Lucy is off to Visit Jupiter’s Trojan Asteroids

NASA’s Lucy spacecraft is on its way. The spacecraft was launched into space on Saturday, October 16th on an Atlas 5 rocket. Its primary target is Jupiter’s Trojan asteroids.

Spacecraft have visited asteroids before, and even brought samples back to Earth. But Lucy is unique: it’ll visit a total of eight asteroids, including seven Jupiter Trojans and one main-belt asteroid. All these visits will take Lucy 12 years to complete.

Trojan asteroids are asteroids that share Jupiter’s orbit. There are two groups of them; one ahead of Jupiter and one behind, both by 60 degrees. There are almost 10,000 Jupiter Trojans, and to astronomers, they’re like fossils from the early days of the Solar System, when planets were forming.

The two groups of Trojans are named the “Trojan camp” and the “Greek camp.” The white ring is the main asteroid belt. Image Credit: By Mdf at English Wikipedia – Transferred from en.wikipedia to Commons., Public Domain, https://commons.wikimedia.org/w/index.php?curid=1951518

“A true mission of discovery, Lucy is rich with opportunity to learn more about these mysterious Trojan asteroids and better understand the formation and evolution of the early solar system,” said NASA’s Thomas Zurbuchen.

What’s Lucy hoping to discover? Why are asteroids sort of like fossils?

The generally accepted idea of how the Solar System formed is called the nebular hypothesis. It states that the Solar System began as a cloud of swirling gas and dust. The Sun formed in the center of all of that, and the planets gobbled up almost everything else. But not quite.

Asteroids largely escaped the planet formation process. The rock that makes up asteroids is ancient and largely unchanged. In the case of the Trojan asteroids, scientists think they’re remnants of the material that made up the giant planets (Jupiter, Saturn, Uranus, and Neptune). Together, they hold a record of conditions in the protoplanetary disk out of which the planets formed.

One surprising thing about the Jupiter Trojans is that their surfaces vary from one another. Scientists think that likely means they formed in different places and were moved into their current orbits as the Solar System’s planets formed.
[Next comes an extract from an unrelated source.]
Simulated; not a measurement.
{"formula": "Ti3Pt4", "space_group": "R-3", "property": "orbital make-up of the electronic states", "method": {"name": "r²SCAN, with Löwdin's projections of the states", "program": "our DFT code", "known_error": "In our tests on 61 crystals, our DFT code and VASP agreed within 0.05 eV on a centre and 1 point on a share nine times in ten, but another choice of orbitals often changes a share by 10 to 60% of itself, and typically moves a centre by 0.1 eV, or by 0.3 for an early metal's d and 0.7 for a metal's p."}, "notes": ["Our DFT code projects the states on free atoms' orbitals, made orthogonal by Löwdin's method, and our own script averages over energy, so counts and shares are approximate.", "A shell's centre is the mean energy of the middle 80% of its filled states, over all its element's atoms, and its marks are the means around their 10% and 90% points. Its count includes its share of the bonds, so a formally empty shell has one too.", "Energies are from the Fermi level, and states are counted down to −12 eV, or −17 for Ti 3d. A shell may have gaps between its marks, so its centre is a mean and needn't be a level. Weight in a distant band can pull a mark far out, and the centre too.", "Densities of states are of both spins, and are converged to about 5%, except beside narrow peaks and in dips. Those at the Fermi level are averaged over about 0.1 eV, so beside a steep edge they take in its tail.", "The rest of the states lies in shells that aren't named, such as most elements' outer s, or in no orbital, as between the atoms. Most metals' empty p shells aren't projected on, so their neighbours' counts and shares take in part of that weight.", "These states are calculated without spin–orbit coupling, which would split Pt 5d."], "structure": {"cell": {"a": 11.871, "c": 5.403}, "sites": [["Ti", "18f", 0.0455, 0.2212, 0.2162], ["Pt", "3a", 0, 0, 0], ["Pt", "3b", 0, 0, 0.5], ["Pt", "18f", 0.0528, 0.2647, 0.7014]], "relaxed_in": "r²SCAN", "starting_structure": "a calculated one from the Alexandria database"}, "values": {"filled_shells": {"Ti 3d": {"electrons_per_atom": 2.8, "centre_eV": -2.71, "lower_mark_eV": -5.8, "upper_mark_eV": -0.3}, "Pt 5d": {"electrons_per_atom": 8.9, "centre_eV": -4.08, "lower_mark_eV": -5.8, "upper_mark_eV": -1.9}}, "states_at_the_fermi_level_per_eV_per_atom": 0.66, "mean_states_per_eV_per_atom_in_ranges_from_the_fermi_level": {"−1.5 to 0 eV": 0.59, "−0.3 to 0 eV": 0.64, "0 to 0.3 eV": 0.86, "0 to 1.5 eV": 1.27}, "shares_at_the_fermi_level_percent": {"Ti 3d": 62, "Pt 5d": 18, "the rest": 20}, "states_at_the_fermi_level_per_eV_per_atom_of_its_element": {"Ti 3d": 0.94, "Pt 5d": 0.21}}, "ground_state": {"method": "r²SCAN", "program": "our DFT code", "energy_above_hull_meV_per_atom": 56, "magnetic_order": "none"}, "notes_on_the_results": {"notes": ["Within 1.5 eV of the Fermi level the density of states, per eV and atom and averaged over about 0.1 eV, is highest (1.78) at +1.05 eV. Within 1.5 eV of the Fermi level it is lowest (0.40) at −1.40 eV."]}, "run_times": {"this_property": ["Our DFT code, r²SCAN single point with density of states (14 atoms, 8×8×8 k-mesh, 14×14×14 k-mesh for the density of states): 1.9 min on 16 vCPUs (Intel Xeon)."]}}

Lucy’s overarching mission is to try and decipher what all that diversity tells us about the history of our planetary system. To do that, NASA has outlined four science objectives for the mission:

  • Surface geology: the shape, the reflectivity, crater characteristics, crust structure and layering, and the relative ages of the surfaces.
  • Surface colour and composition: the characteristics of the regolith and the presence and distribution of minerals, ices, and organics.
  • Interiors and Bulk Properties: Lucy will study any fractures, impact craters, exposed bedding and ejecta to determine the asteroids’ interior composition.
  • Satellites and Rings: Lucy will find any satellites and rings that the Trojan asteroids may have.
This diagram illustrates Lucy’s orbital path. The spacecraft’s path (green) is shown in a frame of reference where Jupiter remains stationary, giving the trajectory its pretzel-like shape. Credit: Southwest Research Institute

While the Trojan asteroids are Lucy’s primary target, its visit to the main belt asteroid is also scientifically interesting. That asteroid is named after the discoverer of the Lucy fossil, Donald Johanson. Asteroid 52246 Donaldjohanson is likely the result of a more recent collision in the asteroid belt, making it one of the younger asteroids in the main belt between Mars and Jupiter. Donaldjohanson will be the first asteroid Lucy visits, on its way to the Trojans. That’ll happen on April 20th, 2025.

The Lucy mission is named after the fossilized skeleton of a very early type of human called Australopithecus afarensis as a nod to the fossil-like nature of asteroids. The Lucy fossil revolutionized our understanding of our own evolution, and scientists hope the Lucy mission will do the same for our understanding of the Solar System.